Greek wage cuts ruled unconstitutional

Athens (AFP) - Greece's top administrative court has ruled that wage cuts for police, the military and firefighters adopted in 2012 as part of austerity measures required under the country's international bailout are unconstitutional, a court source said Monday.

The Council of State agreed with unions representing the different uniformed services that argued against the 300 million euros in cuts to the salaries in the 2013-2016 fiscal programme.

The measures cut the salary of an army lieutenant general to 1,479 euros ($2,005) per month from 1,753 euros.

The decision is not expected to be made public for several weeks.

The court's reasoning is not known, nor its financial impact, and it comes amid growing tension between the government and the European Union, International Monetary Fund and European Central Bank over the country's financing needs.

"The Greek government certainly respects the decisions of the Council of State" but must first receive and evaluate the decision, spokesman Simos Kedikoglou said on Vima radio station.

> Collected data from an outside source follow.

| Formula | Space group | Functional | Rms Fermi velocity [×10⁵ m/s] |
|---|---|---|---|
| Hf₂MnTiIr₂Al₂ | #65 | ML-DFT-r2SCAN | 2.62 |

Estimates, from a fitted model

For each compound: ML-estimated band-gap energy [electron volts]; ML-estimated mean atomic volume [Å³]; ML-estimated melting temperature [K]
Ba<sub>2</sub>NaCu<sub>3</sub>Se<sub>5</sub> 0.42 23.9 1196
LaZn2CoSb4O15 2.73 12.04 1590
Se<sub>0.05</sub>Te<sub>0.95</sub>I 1.12 38.7 523
InAs<sub>0.97</sub>Sb<sub>0.03</sub> 0.37 28.0 1128
Cd<sub>2.88</sub>Hg<sub>0.12</sub>AsSe<sub>4</sub>Br 2.16 27.0 956
SrAg<sub>2</sub>Te<sub>2</sub> 1.57 28.4 1278
Mn<sub>0.24</sub>Co<sub>0.76</sub>PS<sub>3</sub> 1.88 19.87 1002
NaYbTe<sub>2</sub> (space group R-3m, rhombohedral) 1.49 30.5 1366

{"compound": "SrAg2Ta2O7 (strontium silver tantalum oxide)", "space_group": "Immm, orthorhombic", "system": "strontium vacancy diffusion, ion charge: 2, path: the easiest", "method": "ML-r2SCAN+U on a learned potential's paths", "migration barrier [eV]": 3.73}
{"compound": "SrBe(SO4)2", "space_group": "R-3, rhombohedral", "system": "neutral vacant sulfur site (VS), sulfur chemical potential at its upper limit", "method": "ML-r²SCAN", "formation energy [eV]": 9.13}
{"compound": "BaScZrN3 (barium scandium zirconium nitride)", "space_group": "P21/m, monoclinic", "method": "ML-r²SCAN", "formation energy [eV per atom]": -1.64}
{"compound": "junction between Y0.5Bi0.5ScO3 and KTa0.75Nb0.25O3, strained to Sr0.5Pb0.5Sn0.5Ti0.5O3 (001)", "method": "an ML model of a dielectric-dependent hybrid + SOC", "remark": "this method failed a lab check", "electron barrier from the first layer into the second [eV]": -1.61}
{"compound": "RbInO2", "space_group": "Fd-3m", "method": "ML-r²SCAN", "mean electron effective mass [electron masses]": 0.30}
{"compound": "Ag (001)–Al-terminated LiAlO2 (101) (γ-LiAlO2 type) interface", "method": "ML-r2SCAN+rVV10 with HSE06 band edges", "electron barrier [eV]": 3.25}
{"compound": "Ge5Pt2", "space_group": "R-3m, rhombohedral", "method": "ML-GGA-PBEsol", "shear modulus [GPa]": 30.0}
{"compound": "junction between CdMgTe (Cd content 50%) and MgSeTe (Te content 68.75%), strained to MgSe0.1875Te0.8125 (110)", "method": "ML-HSE06 + SOC", "remark": "this method failed a lab check", "electron barrier from the first layer into the second [eV]": 0.12}
{"compound": "BaSrLuBiO6", "space_group": "P-1, triclinic", "method": "ML-r2SCAN+rVV10", "shear modulus [GPa]": 73}
{"compound": "ErRh2Si (erbium rhodium silicide)", "space_group": "Pnma, orthorhombic", "system": "neutral vacant erbium site (VEr), erbium chemical potential at its upper limit", "method": "ML-r²SCAN", "formation energy [eV]": 4.30}
{"compound": "GdMg6GaGe2O13", "space_group": "P-1", "system": "(010) surface", "method": "ML-r²SCAN", "ionization potential [eV]": 5.82}
{"compound": "Sr16SnSi7O32", "space_group": "P1", "method": "ML-r2SCAN and PBEsol+U", "static dielectric constant": 14.1}
{"compound": "RhPdPtSb (rhodium palladium platinum antimonide)", "space_group": "P4/nmm, tetragonal", "method": "ML-r²SCAN", "estimated band gap [eV]": 0.00}
{"compound": "Fe2Ir", "space_group": "Fd-3m", "method": "ML-r²SCAN", "plasma frequency [eV]": 4.45}
{"compound": "junction between SrSnO3 and KTa0.75Nb0.25O3, strained to NdScO3 (001)", "method": "an ML model of a dielectric-dependent hybrid + SOC", "remark": "this method failed a lab check", "hole barrier from the first layer into the second [eV]": -0.53}
{"compound": "Y2Ti3O9 (yttrium titanium oxide)", "space_group": "P-1, triclinic", "method": "ML-HSE", "electronic permittivity": 4.61}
Output of a DFT surrogate for known or invented materials (not first-principles results).

ML-r2SCAN+rVV10 run on MgGa2O4 (space group P-3m1), (10-12) surface finished: IP = 6.48 eV
ML-r2SCAN+U run on Ba6La3Cu8FeO22 (space group P2/m, no. 10) finished: compression modulus = 128 GPa
ML-HSE run on amorphous Si78Mg12Cu10 oxide (remark: a learned potential made the glass) finished: estimated Eg (with band tails) = 4.95 eV
ML-r²SCAN run on V2AuB (space group Cmcm) finished: E_f = -0.39 eV atom⁻¹
ML-r2SCAN+rVV10 run on LiAgGe2Cl6 (space group Pa-3, no. 205) finished: compression modulus = 17.2 GPa
ML-r2SCAN+rVV10 run on melt-quenched amorphous aluminum boron titanium oxide (B/(Al+B+Ti) = 0.2, Ti/(Al+B+Ti) = 0.07) (remark: a learned potential made the glass) finished: Young's modulus = 137 GPa
ML-GW (G0W0 from r2SCAN) run on V2MoO8 (space group P-3m1) finished: estimated energy gap = 2.58 eV
ML-r²SCAN run on Co4As3 (space group Pnma, no. 62) finished: estimated energy gap = 0.00 eV
ML-HSE run on CsRb2Ca2F7 (space group I4/mmm), Se on Cs's site (remark: further charges may be stable) finished: (+/0) CTL above the VBM = 3.44 eV
ML-r²SCAN run on Ac3Zr5GaS11 (space group I4/mmm, no. 139) finished: electron-phonon resistivity at 300 K = 86 micro-ohm cm
ML-r2SCAN with HSE06 band edges run on B (space group R-3m, no. 166), silicon substitutional, in the growth environment that most promotes this defect (remark: further charges may be stable) finished: defect formation energy with EF halfway between the VBM and CBM = 2.42 eV
an ML model of a dielectric-dependent hybrid + SOC run on junction between KNb0.25Ta0.75O3 and SrHfO3, (001) orientation, at the in-plane lattice constant of Ca0.5Pb0.5Zr0.5Hf0.5O3 (remark: this method failed a lab check) finished: valence band offset (KTa0.75Nb0.25O3 relative to SrHfO3) = 0.49 eV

The Council of State, which has been asked to consider many austerity measures, has approved some while rejected others, including cutting the wages of judges and pushing some state workers into partial unemployment.

It has still to rule on a number of cases, including on reducing the minimum monthly salary to 580 euros, as well as cuts to the wages and pensions of other categories of state employees.

"Whatever the number of decisions, we are not going to invent cash," said Health Minister Antonis Georgiadis on Antenna radio.

In Portugal, the Constitutional Court has ruled against a number of austerity measures, forcing the government to scramble to find other measures to keep within its bailout plan.

Greece was first bailed out by the EU, the IMF and the European Central Bank for 110 billion euros in 2010.

When that effort failed to stabilise the country's finances, veering Greece dangerously close to exiting the eurozone, the country got a second rescue in 2012, plus a private sector debt write-off.

According to the 2012 plan, the IMF's funding for the Greek government should continue through 2016, while the EU-ECB support should end this year.